No, just tell me a bit more about the Pogues. I was going to play a little bit of the Pogues. Oh, yeah. Brilliant. I was just also a really big fan in the 80s. Were you aware of an Irish culture growing up? Is that why the Pogues appealed to you? I presume it had something to do with it. My grandparents were Irish and maybe I've associated with it at some level.
But I just loved the kind of rawness of it at that time. And in a way, like, well, not the track you played, but
other songs by Talking Heads or you know even like Madness or The Clash I mean I was from the most like boring suburb like republican suburb we were like the only democrats in the village kind of thing but um but we were all listening to all the British stuff and uh uh so yeah it just really appealed and then um it was I was like an observer at the concert it felt like more than really in the concert but it was um yeah fascinating to see and it's
Well, we have a little bit of the pokes, not from that gig, but this was the following year in London at the Town and Country Club, 1988, singing Fiesta.
Fiesta I just want to say I want it all at once No!
That's mosh pit music, all right, isn't it? So tell us about your other choice, Pants on Fire. Yeah, Pants on Fire is a band that my son Ollie and his mates formed in school. And I suppose, you know, with a name like Pants on Fire, it sort of gives away the age of the band members.
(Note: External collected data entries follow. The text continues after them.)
# Thermal conductivity of the lattice: K7Na7Tl7Ag7Hg8O18, polymorph F1

The DFT runs are in VASP (r²SCAN+rVV10).

The nominal charges in K7Na7Tl7Ag7Hg8O18 are K +1, Na +1, Tl +1, Ag +1, Hg +1 and O -2.

The phonons here are calculated in the learned interatomic potential that was used for the structure search.

Phonons carry heat in two ways. Each mode travels as a particle until it is scattered, which gives κ = Σ c·v·v·τ/V from its heat capacity c, group velocity v and lifetime τ. Where branches lie closer together than their widths, heat also passes between them like a wave. That second part, the coherence, comes from the terms of the Green–Kubo formula that join two different branches at one wave vector, each weighted by a Lorentzian of their difference in frequency with the sum of their widths. It is negligible in simple crystals, but its share grows with temperature, and it can dominate in large or soft cells. Both need the modes' widths, and so the cubic part of the energy.

Polymorph F1's values are those of ordering F1-1 (P1, 54 atoms) alone. It stands for 100% of the weight at 300 K, which is its own and that of any other orderings that weren't calculated and are assigned to it. It is periodic, so disorder among the sites isn't included.

## Polymorph F1

The structure (54 atoms in the primitive cell) is at rest in the potential, and its harmonic constants come from a supercell of 2268 atoms.

### How anharmonic it is

Six supercells were drawn at each temperature from the harmonic phonons' own distribution of displacements, with zero-point motion and without modes under 0.3 THz. The measure is the rms of the force that the harmonic constants miss, over the rms of the whole force. The test's supercell is smaller than the phonons', and has harmonic constants of its own. Perturbation theory is taken here to be rough where that passes 0.4.

| T (K) | All atoms | O | Na | K | Ag | Hg | Tl |
| --- | --- | --- | --- | --- | --- | --- | --- |
| 100 | 0.204 | 0.191 | 0.236 | 0.228 | 0.249 | 0.184 | 0.229 |
| 300 | 0.369 | 0.355 | 0.341 | 0.436 | 0.459 | 0.328 | 0.374 |
| 600 | 0.506 | 0.488 | 0.550 | 0.577 | 0.561 | 0.528 | 0.426 |

### Third-order force constants

Each atom of the primitive cell was moved by ±0.03 Å along each axis, together with each atom within 5.73 Å of it, in a supercell of 108 atoms. That took 79,632 supercells. From the force F on a third atom, Φ = −[F(+,+) − F(+,−) − F(−,+) + F(−,−)]/(4h²), where h is the step. The constants were kept for the 47,394 ordered sets of three atoms, the first in the primitive cell, that all lie within that range of one another. They should not depend on the order of the three, and averaging over the orders changed them by 0.82%. They should also sum to zero over any one atom, since moving the whole crystal costs nothing. The cut-off breaks that rule slightly, and restoring it changed them by 0.87%.

### Widths

A mode decays into two others, or merges with one, at a rate given by the golden rule, and its width is that rate over 2π. The sum runs over a mesh of 80 wave vectors, of which 42 are distinct, with tetrahedra for the conservation of energy. Natural isotopes add a width that doesn't depend on temperature. Widths here are full widths in THz, and a lifetime is τ = 1/(2π × width). These are the optical modes at Γ. The rule fails for a mode that is wider than its frequency, and overstates the isotopes' width in a flat branch. No separate long-range electric term is added to the phonons, so the splitting of longitudinal from transverse optical modes is missing at Γ and rough near it.

| Mode | THz | Width at 100 K | 300 K | 600 K | From isotopes | Lifetime at 300 K (ps) |
| --- | --- | --- | --- | --- | --- | --- |
| 4 | 0.56 | 0.0473 | 0.1519 | 0.3071 | 0.0000 | 1.05 |
| 5 | 0.71 | 0.0257 | 0.0812 | 0.1635 | 0.0001 | 1.96 |
| 6 | 0.82 | 0.0243 | 0.0791 | 0.1598 | 0.0000 | 2.01 |
| 7 | 0.89 | 0.0359 | 0.1145 | 0.2307 | 0.0001 | 1.39 |
| 8 | 0.92 | 0.0242 | 0.0768 | 0.1546 | 0.0001 | 2.07 |
| 9 | 0.97 | 0.0247 | 0.0802 | 0.1622 | 0.0000 | 1.98 |
| 10 | 1.04 | 0.0233 | 0.0754 | 0.1524 | 0.0000 | 2.11 |
| 11 | 1.13 | 0.0213 | 0.0690 | 0.1393 | 0.0000 | 2.31 |
| 12 | 1.14 | 0.0296 | 0.0963 | 0.1945 | 0.0000 | 1.65 |
| 13 | 1.19 | 0.0267 | 0.0866 | 0.1752 | 0.0001 | 1.84 |
| 14 | 1.25 | 0.0455 | 0.1432 | 0.2883 | 0.0000 | 1.11 |
| 15 | 1.26 | 0.0402 | 0.1295 | 0.2617 | 0.0003 | 1.23 |
| 16 | 1.30 | 0.0424 | 0.1335 | 0.2688 | 0.0002 | 1.19 |
| 17 | 1.34 | 0.0242 | 0.0790 | 0.1597 | 0.0002 | 2.01 |
| 18 | 1.36 | 0.0387 | 0.1233 | 0.2486 | 0.0000 | 1.29 |
| 19 | 1.41 | 0.0369 | 0.1199 | 0.2424 | 0.0001 | 1.33 |
| 20 | 1.45 | 0.0284 | 0.0916 | 0.1849 | 0.0002 | 1.73 |
| 21 | 1.48 | 0.0341 | 0.1104 | 0.2232 | 0.0001 | 1.44 |
| 22 | 1.54 | 0.0379 | 0.1194 | 0.2402 | 0.0000 | 1.33 |
| 23 | 1.55 | 0.0344 | 0.1111 | 0.2242 | 0.0000 | 1.43 |
| 24 | 1.61 | 0.0327 | 0.1056 | 0.2134 | 0.0002 | 1.50 |
| 25 | 1.66 | 0.0329 | 0.1069 | 0.2161 | 0.0001 | 1.49 |
| 26 | 1.68 | 0.0380 | 0.1227 | 0.2478 | 0.0002 | 1.29 |
| 27 | 1.69 | 0.0334 | 0.1080 | 0.2182 | 0.0001 | 1.47 |
| 28 | 1.74 | 0.0392 | 0.1303 | 0.2640 | 0.0003 | 1.22 |
| 29 | 1.78 | 0.0585 | 0.1857 | 0.3744 | 0.0002 | 0.856 |
| 30 | 1.83 | 0.0249 | 0.0842 | 0.1713 | 0.0002 | 1.89 |
| 31 | 1.88 | 0.0501 | 0.1583 | 0.3191 | 0.0000 | 1.00 |
| 32 | 1.89 | 0.0428 | 0.1361 | 0.2747 | 0.0000 | 1.17 |
| 33 | 1.91 | 0.0322 | 0.1072 | 0.2178 | 0.0002 | 1.48 |
| 34 | 1.93 | 0.0638 | 0.2008 | 0.4045 | 0.0005 | 0.791 |
| 35 | 1.98 | 0.0416 | 0.1369 | 0.2777 | 0.0001 | 1.16 |
| 36 | 1.99 | 0.0508 | 0.1637 | 0.3311 | 0.0004 | 0.969 |
| 37 | 1.99 | 0.0345 | 0.1136 | 0.2306 | 0.0002 | 1.40 |
| 38 | 2.05 | 0.0534 | 0.1702 | 0.3432 | 0.0003 | 0.934 |
| 39 | 2.08 | 0.0341 | 0.1123 | 0.2277 | 0.0002 | 1.41 |
| 40 | 2.15 | 0.0394 | 0.1300 | 0.2638 | 0.0001 | 1.22 |
| 41 | 2.17 | 0.0590 | 0.1898 | 0.3838 | 0.0003 | 0.837 |
| 42 | 2.21 | 0.0574 | 0.1860 | 0.3763 | 0.0001 | 0.855 |
| 43 | 2.23 | 0.0732 | 0.2287 | 0.4602 | 0.0006 | 0.694 |
| 44 | 2.26 | 0.0333 | 0.1061 | 0.2143 | 0.0005 | 1.49 |
| 45 | 2.28 | 0.0471 | 0.1556 | 0.3157 | 0.0002 | 1.02 |
| 46 | 2.33 | 0.0692 | 0.2190 | 0.4410 | 0.0001 | 0.726 |
| 47 | 2.38 | 0.0590 | 0.1856 | 0.3738 | 0.0005 | 0.855 |
| 48 | 2.40 | 0.0438 | 0.1437 | 0.2915 | 0.0002 | 1.11 |
| 49 | 2.49 | 0.0531 | 0.1678 | 0.3381 | 0.0002 | 0.948 |
| 50 | 2.55 | 0.0768 | 0.2349 | 0.4715 | 0.0002 | 0.677 |
| 51 | 2.62 | 0.0894 | 0.2766 | 0.5561 | 0.0007 | 0.574 |
| 52 | 2.63 | 0.0576 | 0.1908 | 0.3887 | 0.0004 | 0.832 |
| 53 | 2.68 | 0.0752 | 0.2354 | 0.4748 | 0.0007 | 0.674 |
| 54 | 2.80 | 0.0611 | 0.1927 | 0.3884 | 0.0002 | 0.825 |
| 55 | 2.81 | 0.0654 | 0.2125 | 0.4299 | 0.0002 | 0.748 |
| 56 | 2.88 | 0.0555 | 0.1802 | 0.3646 | 0.0012 | 0.877 |
| 57 | 2.91 | 0.0712 | 0.2363 | 0.4798 | 0.0006 | 0.672 |
| 58 | 3.00 | 0.0656 | 0.2079 | 0.4197 | 0.0007 | 0.763 |
| 59 | 3.03 | 0.0685 | 0.2212 | 0.4466 | 0.0006 | 0.717 |
| 60 | 3.07 | 0.0695 | 0.2248 | 0.4553 | 0.0009 | 0.705 |
| 61 | 3.12 | 0.0950 | 0.2959 | 0.5953 | 0.0005 | 0.537 |
| 62 | 3.15 | 0.0680 | 0.2201 | 0.4453 | 0.0006 | 0.721 |
| 63 | 3.24 | 0.0862 | 0.2673 | 0.5374 | 0.0006 | 0.594 |
| 64 | 3.30 | 0.0726 | 0.2304 | 0.4646 | 0.0009 | 0.688 |
| 65 | 3.35 | 0.1005 | 0.3235 | 0.6533 | 0.0003 | 0.491 |
| 66 | 3.43 | 0.0873 | 0.2706 | 0.5442 | 0.0039 | 0.580 |
| 67 | 3.48 | 0.1108 | 0.3438 | 0.6911 | 0.0016 | 0.461 |
| 68 | 3.50 | 0.1036 | 0.3235 | 0.6510 | 0.0005 | 0.491 |
| 69 | 3.57 | 0.0807 | 0.2536 | 0.5109 | 0.0013 | 0.625 |
| 70 | 3.67 | 0.1036 | 0.3290 | 0.6635 | 0.0009 | 0.483 |
| 71 | 3.72 | 0.1220 | 0.3901 | 0.7875 | 0.0010 | 0.407 |
| 72 | 3.74 | 0.1117 | 0.3566 | 0.7196 | 0.0000 | 0.446 |
| 73 | 3.86 | 0.0818 | 0.2477 | 0.4969 | 0.0040 | 0.632 |
| 74 | 3.92 | 0.1030 | 0.3259 | 0.6569 | 0.0009 | 0.487 |
| 75 | 3.99 | 0.1220 | 0.3779 | 0.7601 | 0.0005 | 0.421 |
| 76 | 4.05 | 0.0897 | 0.2791 | 0.5619 | 0.0004 | 0.569 |
| 107 | Se 71 | 0.0141 0.0142 −0.0000 | 7.38 | 35.708 | 14 |
| 108 | Se 71 | 0.0012 0.0047 0.0194 | 7.64 | 36.510 | 14 |
| 109 | Y 73 | 0.0108 −0.0168 −0.0000 | 3.80 | 19.604 | 14 |
| 110 | Y 73 | 0.0141 0.0142 −0.0000 | 2.82 | 13.996 | 14 |
| 111 | Y 73 | 0.0012 0.0047 0.0194 | 3.30 | 15.955 | 14 |
| 112 | Y 75 | 0.0108 −0.0168 −0.0000 | 3.62 | 17.642 | 14 |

They're not really together anymore, but they played their first gig in Soundhouse on the Keys there. And
I just included it because, like, I was the mom at the side, like, watching. And the kids, like, were like, we have to, like, we've got to, we've got to, we've got to jump around. And it was like they were inventing the mosh pit right in front of my eyes. It was so funny and so great.
So I just thought there was a nice little connection between the pogues and this kind of energy of the boys needing ā The boys and the girls, but like it was definitely like a boy band vibe and just their need to kind of thrash each other. So let's move away from the music and let's talk about movies and television and books and things. We asked you for a favourite movie or director or actor.
You've given us Bette Davis in All About Eve. Tell us about this, please. This was my mother's favorite movie, and she really foisted it onto me and has become one of my favorite performances ever. It's maybe the best movie about the theater, although Birdman is really up there as a contender as well. But it's one of these great iconic films about the theater and an actress, an aging actress.